Have you heard about

vulnerability?

With me, it’s almost a method, in that I don’t want my defenses to form so hard a shell that they filter out real life.   I’m not a philosopher-by-trade.  I really live the beliefs I hold.  Also, I lived the ones I held, and have since discarded, when they didn’t meet the tests of my experience.  So, as my version of a philosophic method, I need to undergo the shocks and reversals (and sometime epiphanies, small and large) of experience.  The story of the inaugural phases of these experiences is what Confessions is about.  So I’ve got vulnerability and it’s not well disguised.

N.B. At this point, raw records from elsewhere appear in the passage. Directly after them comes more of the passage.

Relaxed surfaces of Ni7Pt2B8 (C2/m)

Miller indices refer to the conventional cell with roughly a = 9.4 Å, b = 2.9 Å, c = 22.1 Å, beta = 81.6°. A slab's termination, or an adsorbate's site, needn't be the most stable one. Unless it was free, the lattice is the bulk crystal's, which may come from another functional.

A (001) slab (16 B, 14 Ni and 4 Pt atoms), relaxed in RPBE:
34
Lattice="2.9792 0 0 -1.4896 4.7742 0 0 0 34.937" pbc="T T F"
Pt 1.49 3.357 7.256
Pt 1.49 0.86 8.263
B 1.49 4.364 9.028
B 1.49 2.621 9.463
Ni 0 1.265 10.442
Ni 0 3.824 10.547
B 1.49 2.481 11.348
B 1.49 0.765 11.924
Ni 1.49 4.134 12.693
Ni 0 1.996 12.925
B 1.49 0.587 13.703
B 0 3.653 14.246
Ni 1.49 2.244 15.04
Ni 0 0.107 15.242
B 0 3.475 16.031
B 0 1.765 16.576
Ni 1.49 0.356 17.366
Ni 1.49 2.996 17.571
B 0 1.587 18.361
B 1.49 4.651 18.906
Ni 0 3.245 19.695
Ni 1.49 1.108 19.897
B 1.49 4.473 20.691
B 1.49 2.765 21.234
Ni 0 1.356 22.012
Ni 0 3.992 22.244
B 1.49 2.586 23.013
B 1.49 0.871 23.589
Ni 1.49 4.303 24.39
Ni 0 2.087 24.495
B 1.49 0.73 25.474
B 0 3.762 25.909
Pt 1.49 2.492 26.674
Pt 0 4.769 27.681

A (001) slab with H added as an adsorbate (48 B, 1 H, 42 Ni and 12 Pt atoms), relaxed in RPBE with the first 51 atoms held:
103
Lattice="-4.4688 4.7742 0 -4.4688 -4.7742 0 0 0 34.937" pbc="T T F"
Pt -5.958 -1.417 6.006
Pt -2.979 -1.417 6.006
Pt -4.469 3.357 6.006
Pt -7.448 0.86 7.013
Pt -4.469 0.86 7.013
Pt -1.49 0.86 7.013
B -5.958 -0.41 7.778
B -2.979 -0.41 7.778
B -4.469 4.364 7.778
B -5.958 -2.153 8.213
B -2.979 -2.153 8.213
B -4.469 2.621 8.213
Ni -4.469 -3.509 9.192
Ni -5.958 1.265 9.192
Ni -2.979 1.265 9.192
Ni -7.448 -0.951 9.297
Ni -4.469 -0.951 9.297
Ni -1.49 -0.951 9.297
B -5.958 -2.294 10.098
B -2.979 -2.294 10.098
B -4.469 2.481 10.098
B -7.448 0.765 10.674
B -4.469 0.765 10.674
B -1.49 0.765 10.674
Ni -5.958 -0.64 11.443
Ni -2.979 -0.64 11.443
Ni -4.469 4.134 11.443
Ni -4.469 -2.778 11.675
Ni -5.958 1.996 11.675
Ni -2.979 1.996 11.675
B -7.448 0.587 12.453
B -4.469 0.587 12.453
B -1.49 0.587 12.453
B -7.448 -1.121 12.996
B -4.469 -1.121 12.996
B -1.49 -1.121 12.996
Ni -5.958 -2.531 13.79
Ni -2.979 -2.531 13.79
Ni -4.469 2.244 13.79
Ni -4.469 -4.667 13.992
Ni -5.958 0.107 13.992
Ni -2.979 0.107 13.992
B -7.448 -1.299 14.781
B -4.469 -1.299 14.781
B -1.49 -1.299 14.781
B -4.469 -3.01 15.326
B -5.958 1.765 15.326
B -2.979 1.765 15.326
Ni -7.448 0.356 16.116
Ni -4.469 0.356 16.116
Ni -1.49 0.356 16.116
Ni -5.959 -1.778 16.324
Ni -2.981 -1.778 16.324
Ni -4.47 2.996 16.323
B -4.47 -3.185 17.111
B -5.961 1.59 17.111
B -2.98 1.59 17.11
B -5.96 -0.123 17.652
B -2.981 -0.123 17.652
B -4.471 4.653 17.651
Ni -7.45 -1.53 18.443
Ni -4.472 -1.528 18.446
Ni -1.494 -1.53 18.443
Ni -7.449 1.109 18.648
Ni -4.472 1.108 18.647
Ni -1.494 1.109 18.648
B -5.962 -0.301 19.439
B -2.983 -0.3 19.439
B -4.473 4.474 19.43
B -5.964 -2.008 19.985
B -2.982 -2.008 19.985
B -4.473 2.76 19.976
Ni -4.474 -3.412 20.761
Ni -5.966 1.353 20.765
Ni -2.981 1.353 20.765
Ni -7.467 -0.78 20.972
Ni -4.474 -0.782 20.995
Ni -1.481 -0.781 20.973
B -5.968 -2.179 21.765
B -2.982 -2.179 21.765
B -4.474 2.577 21.759
B -7.458 0.874 22.334
B -1.492 0.873 22.334
B -4.476 0.867 22.358
Ni -6.01 -0.481 23.109
Ni -2.942 -0.481 23.109
Ni -4.476 4.308 23.122
Ni -4.476 -2.677 23.242
Ni -5.971 2.089 23.245
Ni -2.981 2.088 23.245
B -7.474 0.743 24.239
B -4.477 0.721 24.176
B -1.478 0.743 24.239
B -7.474 -1.021 24.651
B -1.475 -1.021 24.652
B -4.476 -0.918 24.687
Pt -5.953 -2.246 25.41
Pt -2.998 -2.245 25.41
Pt -4.476 2.47 25.448
Pt -7.491 0.022 26.405
Pt -1.469 0.022 26.405
Pt -4.483 -0.003 26.549
H -4.487 -0.617 28.013

A (001) slab with H added as an adsorbate (48 B, 1 H, 42 Ni and 12 Pt atoms), relaxed in RPBE with the first 51 atoms held:
103
Lattice="-4.4688 4.7742 0 -4.4688 -4.7742 0 0 0 34.937" pbc="T T F"
Pt -5.958 -1.417 6.006
Pt -2.979 -1.417 6.006
Pt -4.469 3.357 6.006
Pt -7.448 0.86 7.013
Pt -4.469 0.86 7.013
Pt -1.49 0.86 7.013
B -5.958 -0.41 7.778
B -2.979 -0.41 7.778
B -4.469 4.364 7.778
B -5.958 -2.153 8.213
B -2.979 -2.153 8.213
B -4.469 2.621 8.213
Ni -4.469 -3.509 9.192
Ni -5.958 1.265 9.192
Ni -2.979 1.265 9.192
Ni -7.448 -0.951 9.297
Ni -4.469 -0.951 9.297
Ni -1.49 -0.951 9.297
B -5.958 -2.294 10.098
B -2.979 -2.294 10.098
B -4.469 2.481 10.098
B -7.448 0.765 10.674
B -4.469 0.765 10.674
B -1.49 0.765 10.674
Ni -5.958 -0.64 11.443
Ni -2.979 -0.64 11.443
Ni -4.469 4.134 11.443
Ni -4.469 -2.778 11.675
Ni -5.958 1.996 11.675
Ni -2.979 1.996 11.675
B -7.448 0.587 12.453
B -4.469 0.587 12.453
B -1.49 0.587 12.453
B -7.448 -1.121 12.996
B -4.469 -1.121 12.996
B -1.49 -1.121 12.996
Ni -5.958 -2.531 13.79
Ni -2.979 -2.531 13.79
Ni -4.469 2.244 13.79
Ni -4.469 -4.667 13.992
Ni -5.958 0.107 13.992
Ni -2.979 0.107 13.992
B -7.448 -1.299 14.781
B -4.469 -1.299 14.781
B -1.49 -1.299 14.781
B -4.469 -3.01 15.326
B -5.958 1.765 15.326
B -2.979 1.765 15.326
Ni -7.448 0.356 16.116
Ni -4.469 0.356 16.116
Ni -1.49 0.356 16.116
Ni -5.958 -1.779 16.323
Ni -2.98 -1.779 16.321
Ni -4.468 2.996 16.321
B -4.469 -3.186 17.111
B -5.958 1.588 17.111
B -2.979 1.589 17.111
B -5.958 -0.125 17.656
B -2.98 -0.124 17.654
B -4.468 4.65 17.654
Ni -7.449 -1.529 18.443
Ni -4.468 -1.529 18.443
Ni -1.49 -1.53 18.44
Ni -7.448 1.108 18.644
Ni -4.469 1.108 18.644
Ni -1.49 1.108 18.646
B -5.958 -0.304 19.443
B -2.979 -0.301 19.44
B -4.469 4.473 19.44
B -5.958 -2.009 19.986
B -2.979 -2.012 19.978
B -4.469 2.762 19.978
Ni -4.473 -3.416 20.755
Ni -5.958 1.35 20.754
Ni -2.975 1.358 20.755
Ni -7.456 -0.787 21.005
Ni -4.461 -0.787 21.005
Ni -1.49 -0.781 20.985
B -5.958 -2.182 21.771
B -2.977 -2.192 21.759
B -4.471 2.583 21.759
B -7.457 0.865 22.322
B -4.46 0.865 22.322
B -1.49 0.874 22.346
Ni -4.474 -2.683 23.248
Ni -5.958 -0.484 23.158
Ni -2.931 -0.48 23.15
Ni -5.958 2.079 23.234
Ni -2.974 2.091 23.248
Ni -4.517 4.294 23.15
B -7.476 0.699 24.139
B -4.441 0.699 24.139
B -1.49 0.74 24.259
B -1.49 -1.076 24.686
B -7.498 -0.951 24.768
B -4.419 -0.951 24.768
Pt -2.977 -2.385 25.441
Pt -5.958 -2.239 25.432
Pt -4.471 2.389 25.441
Pt -1.49 0.006 26.417
Pt -7.636 -0.078 26.629
Pt -4.281 -0.078 26.629
H -5.958 0.145 27.122

A (001) slab with S added as an adsorbate (48 B, 42 Ni, 12 Pt and 1 S atoms), relaxed in RPBE with the first 51 atoms held:
103
Lattice="-4.4688 4.7742 0 -4.4688 -4.7742 0 0 0 34.937" pbc="T T F"
Pt -5.958 -1.417 6.006
Pt -2.979 -1.417 6.006
Pt -4.469 3.357 6.006
Pt -7.448 0.86 7.013
Pt -4.469 0.86 7.013
Pt -1.49 0.86 7.013
B -5.958 -0.41 7.778
B -2.979 -0.41 7.778
B -4.469 4.364 7.778
B -5.958 -2.153 8.213
B -2.979 -2.153 8.213
B -4.469 2.621 8.213
Ni -4.469 -3.509 9.192
Ni -5.958 1.265 9.192
Ni -2.979 1.265 9.192
Ni -7.448 -0.951 9.297
Ni -4.469 -0.951 9.297
Ni -1.49 -0.951 9.297
B -5.958 -2.294 10.098
B -2.979 -2.294 10.098
B -4.469 2.481 10.098
B -7.448 0.765 10.674
B -4.469 0.765 10.674
B -1.49 0.765 10.674
Ni -5.958 -0.64 11.443
Ni -2.979 -0.64 11.443
Ni -4.469 4.134 11.443
Ni -4.469 -2.778 11.675
Ni -5.958 1.996 11.675
Ni -2.979 1.996 11.675
B -7.448 0.587 12.453
B -4.469 0.587 12.453
B -1.49 0.587 12.453
B -7.448 -1.121 12.996
B -4.469 -1.121 12.996
B -1.49 -1.121 12.996
Ni -5.958 -2.531 13.79
Ni -2.979 -2.531 13.79
Ni -4.469 2.244 13.79
Ni -4.469 -4.667 13.992
Ni -5.958 0.107 13.992
Ni -2.979 0.107 13.992
B -7.448 -1.299 14.781
B -4.469 -1.299 14.781
B -1.49 -1.299 14.781
B -4.469 -3.01 15.326
B -5.958 1.765 15.326
B -2.979 1.765 15.326
Ni -7.448 0.356 16.116
Ni -4.469 0.356 16.116
Ni -1.49 0.356 16.116
Ni -5.958 -1.778 16.325
Ni -2.98 -1.778 16.324
Ni -4.468 2.996 16.324
B -4.47 -3.185 17.111
B -5.958 1.588 17.109
B -2.978 1.589 17.111
B -2.981 -0.124 17.649
B -4.467 4.651 17.649
B -5.958 -0.123 17.654
Ni -7.446 -1.529 18.445
Ni -4.47 -1.529 18.445
Ni -1.49 -1.53 18.441
Ni -7.448 1.108 18.644
Ni -4.469 1.108 18.644
Ni -1.49 1.107 18.648
B -5.958 -0.3 19.443
B -2.982 -0.302 19.434
B -4.466 4.472 19.434
B -5.958 -2.005 19.986
B -2.979 -2.015 19.979
B -4.469 2.759 19.979
Ni -4.471 -3.415 20.757
Ni -5.958 1.35 20.764
Ni -2.977 1.359 20.757
Ni -7.458 -0.783 20.997
Ni -4.459 -0.783 20.997
Ni -1.49 -0.782 20.953
B -5.958 -2.173 21.767
B -2.974 -2.191 21.761
B -4.474 2.583 21.761
B -1.49 0.873 22.322
B -7.456 0.87 22.353
B -4.461 0.87 22.353
Ni -5.958 -0.472 23.136
Ni -2.918 -0.476 23.097
Ni -4.53 4.298 23.097
Ni -4.478 -2.679 23.241
Ni -2.97 2.095 23.241
Ni -5.958 2.089 23.25
B -7.501 0.706 24.189
B -4.416 0.706 24.189
B -1.49 0.733 24.254
B -1.49 -1.046 24.664
B -7.479 -0.947 24.712
B -4.438 -0.947 24.712
Pt -5.958 -2.264 25.405
Pt -3.004 -2.316 25.435
Pt -4.444 2.459 25.435
Pt -1.49 -0.009 26.412
Pt -7.382 -0.015 26.582
Pt -4.535 -0.015 26.582
S -5.958 -0.514 28.291

A (001) slab with S added as an adsorbate (48 B, 42 Ni, 12 Pt and 1 S atoms), relaxed in RPBE with the first 51 atoms held:
103
Lattice="-4.4688 4.7742 0 -4.4688 -4.7742 0 0 0 34.937" pbc="T T F"
Pt -5.958 -1.417 6.006
Pt -2.979 -1.417 6.006
Pt -4.469 3.357 6.006
Pt -7.448 0.86 7.013
Pt -4.469 0.86 7.013
Pt -1.49 0.86 7.013
B -5.958 -0.41 7.778
B -2.979 -0.41 7.778
B -4.469 4.364 7.778
B -5.958 -2.153 8.213
B -2.979 -2.153 8.213
B -4.469 2.621 8.213
Ni -4.469 -3.509 9.192
Ni -5.958 1.265 9.192
Ni -2.979 1.265 9.192
Ni -7.448 -0.951 9.297
Ni -4.469 -0.951 9.297
Ni -1.49 -0.951 9.297
B -5.958 -2.294 10.098
B -2.979 -2.294 10.098
B -4.469 2.481 10.098
B -7.448 0.765 10.674
B -4.469 0.765 10.674
B -1.49 0.765 10.674
Ni -5.958 -0.64 11.443
Ni -2.979 -0.64 11.443
Ni -4.469 4.134 11.443
Ni -4.469 -2.778 11.675
Ni -5.958 1.996 11.675
Ni -2.979 1.996 11.675
B -7.448 0.587 12.453
B -4.469 0.587 12.453
B -1.49 0.587 12.453
B -7.448 -1.121 12.996
B -4.469 -1.121 12.996
B -1.49 -1.121 12.996
Ni -5.958 -2.531 13.79
Ni -2.979 -2.531 13.79
Ni -4.469 2.244 13.79
Ni -4.469 -4.667 13.992
Ni -5.958 0.107 13.992
Ni -2.979 0.107 13.992
B -7.448 -1.299 14.781
B -4.469 -1.299 14.781
B -1.49 -1.299 14.781
B -4.469 -3.01 15.326
B -5.958 1.765 15.326
B -2.979 1.765 15.326
Ni -7.448 0.356 16.116
Ni -4.469 0.356 16.116
Ni -1.49 0.356 16.116
Ni -5.957 -1.779 16.323
Ni -2.979 -1.778 16.324
Ni -4.47 2.996 16.323
B -4.468 -3.185 17.111
B -5.959 1.589 17.111
B -2.979 1.588 17.109
B -5.958 -0.124 17.65
B -2.979 -0.123 17.654
B -4.47 4.651 17.65
Ni -7.448 -1.53 18.44
Ni -4.468 -1.529 18.445
Ni -1.491 -1.529 18.445
Ni -7.448 1.107 18.649
Ni -4.47 1.108 18.644
Ni -1.489 1.108 18.644
B -5.957 -0.302 19.435
B -2.979 -0.3 19.443
B -4.471 4.472 19.435
B -5.958 -2.015 19.978
B -2.979 -2.005 19.984
B -4.469 2.759 19.978
Ni -4.465 -3.416 20.758
Ni -5.962 1.358 20.758
Ni -2.979 1.35 20.761
Ni -7.448 -0.786 20.963
Ni -4.48 -0.784 20.998
Ni -1.478 -0.784 20.998
B -5.959 -2.191 21.762
B -2.979 -2.176 21.764
B -4.469 2.584 21.762
B -7.448 0.863 22.324
B -4.484 0.873 22.347
B -1.475 0.873 22.347
Ni -6.015 -0.483 23.113
Ni -2.979 -0.472 23.13
Ni -4.412 4.292 23.113
Ni -4.436 -2.682 23.247
Ni -5.991 2.092 23.247
Ni -2.979 2.091 23.245
B -4.517 0.709 24.173
B -1.441 0.709 24.173
B -7.448 0.728 24.273
B -7.448 -1.059 24.662
B -4.475 -0.947 24.712
B -1.483 -0.947 24.712
Pt -5.922 -2.321 25.421
Pt -4.506 2.453 25.421
Pt -2.979 -2.291 25.469
Pt -7.448 -0.053 26.424
Pt -4.43 -0.028 26.562
Pt -1.528 -0.028 26.562
S -2.979 -1.031 28.042

A (001) slab with S added as an adsorbate (48 B, 42 Ni, 12 Pt and 1 S atoms), relaxed in RPBE with the first 51 atoms held:
103
Lattice="-4.4688 4.7742 0 -4.4688 -4.7742 0 0 0 34.937" pbc="T T F"
Pt -5.958 -1.417 6.006
Pt -2.979 -1.417 6.006
Pt -4.469 3.357 6.006
Pt -7.448 0.86 7.013
Pt -4.469 0.86 7.013
Pt -1.49 0.86 7.013
B -5.958 -0.41 7.778
B -2.979 -0.41 7.778
B -4.469 4.364 7.778
B -5.958 -2.153 8.213
B -2.979 -2.153 8.213
B -4.469 2.621 8.213
Ni -4.469 -3.509 9.192
Ni -5.958 1.265 9.192
Ni -2.979 1.265 9.192
Ni -7.448 -0.951 9.297
Ni -4.469 -0.951 9.297
Ni -1.49 -0.951 9.297
B -5.958 -2.294 10.098
B -2.979 -2.294 10.098
B -4.469 2.481 10.098
B -7.448 0.765 10.674
B -4.469 0.765 10.674
B -1.49 0.765 10.674
Ni -5.958 -0.64 11.443
Ni -2.979 -0.64 11.443
Ni -4.469 4.134 11.443
Ni -4.469 -2.778 11.675
Ni -5.958 1.996 11.675
Ni -2.979 1.996 11.675
B -7.448 0.587 12.453
B -4.469 0.587 12.453
B -1.49 0.587 12.453
B -7.448 -1.121 12.996
B -4.469 -1.121 12.996
B -1.49 -1.121 12.996
Ni -5.958 -2.531 13.79
Ni -2.979 -2.531 13.79
Ni -4.469 2.244 13.79
Ni -4.469 -4.667 13.992
Ni -5.958 0.107 13.992
Ni -2.979 0.107 13.992
B -7.448 -1.299 14.781
B -4.469 -1.299 14.781
B -1.49 -1.299 14.781
B -4.469 -3.01 15.326
B -5.958 1.765 15.326
B -2.979 1.765 15.326
Ni -7.448 0.356 16.116
Ni -4.469 0.356 16.116
Ni -1.49 0.356 16.116
Ni -5.958 -1.779 16.322
Ni -2.979 -1.779 16.321
Ni -4.469 2.996 16.321
B -4.469 -3.186 17.111
B -5.958 1.588 17.111
B -2.979 1.588 17.111
B -5.958 -0.124 17.655
B -2.98 -0.124 17.654
B -4.468 4.65 17.654
Ni -7.448 -1.529 18.443
Ni -4.469 -1.529 18.443
Ni -1.49 -1.531 18.439
Ni -7.449 1.109 18.644
Ni -4.468 1.109 18.644
Ni -1.49 1.11 18.644
B -5.958 -0.306 19.44
B -2.979 -0.299 19.438
B -4.469 4.476 19.438
B -5.958 -2.009 19.991
B -2.98 -2.011 19.977
B -4.468 2.763 19.977
Ni -5.958 1.351 20.749
Ni -4.475 -3.412 20.758
Ni -2.973 1.362 20.758
Ni -7.463 -0.788 21.001
Ni -4.454 -0.788 21.001
Ni -1.49 -0.777 20.964
B -5.958 -2.174 21.784
B -2.973 -2.19 21.759
B -4.475 2.584 21.759
B -7.462 0.859 22.307
B -4.455 0.859 22.307
B -1.49 0.884 22.352
Ni -5.958 -0.5 23.124
Ni -2.904 -0.484 23.133
Ni -4.544 4.29 23.133
Ni -5.958 2.05 23.23
Ni -4.462 -2.684 23.273
Ni -2.986 2.09 23.273
B -7.487 0.68 24.107
B -4.43 0.68 24.107
B -1.49 0.752 24.282
B -1.49 -1.086 24.662
B -7.514 -0.916 24.792
B -4.403 -0.916 24.792
Pt -5.958 -2.212 25.445
Pt -2.968 -2.4 25.461
Pt -4.48 2.374 25.461
Pt -1.49 -0.01 26.403
Pt -7.71 -0.168 26.722
Pt -4.207 -0.168 26.722
S -5.958 1.19 27.377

The acquisitions editor’s question will be (I suppose):

“What’s your book about?”

“You are asking my employer, the publisher, to risk the firm’s money, time and honor on a book you wrote?

“Why should we?”

Because … it’s a book like no other.  In 397-400 A.D., Augustine (the saint) wrote the first autobiography.  It bears the title, echoed in mine, “Confessions.”  Augustine’s first-person tale records his spiritual journey through the belief systems of his day, till he lands at Christianity, where his journey is fulfilled.  On the whole, he sees the parade of influential opinions from the comfort of his study.  The main actions mentioned reflect the pagan view, then current, that it’s fun to watch people kill each other (at “the circus”), and of course it’s nice to have a woman on the side.  He had to give up those diversions when he became a Christian.

Without comparing myself to the great saint, the difference between my book of “confessions” and his is that my beliefs aren’t held fixed in intellectual space for inspection on the lineup of received hypotheses.  Rather, my sense was that, if I meant what I said, I’d better live it.  So Confessions of a Young Philosopher reads like a novel.  Not because I’ve made it up or made it any jazzier than it was, but because our actual lives are stories.

One other difference is, of course, that I’m a woman.  What difference does that make?  Does “spirituality” have a sex?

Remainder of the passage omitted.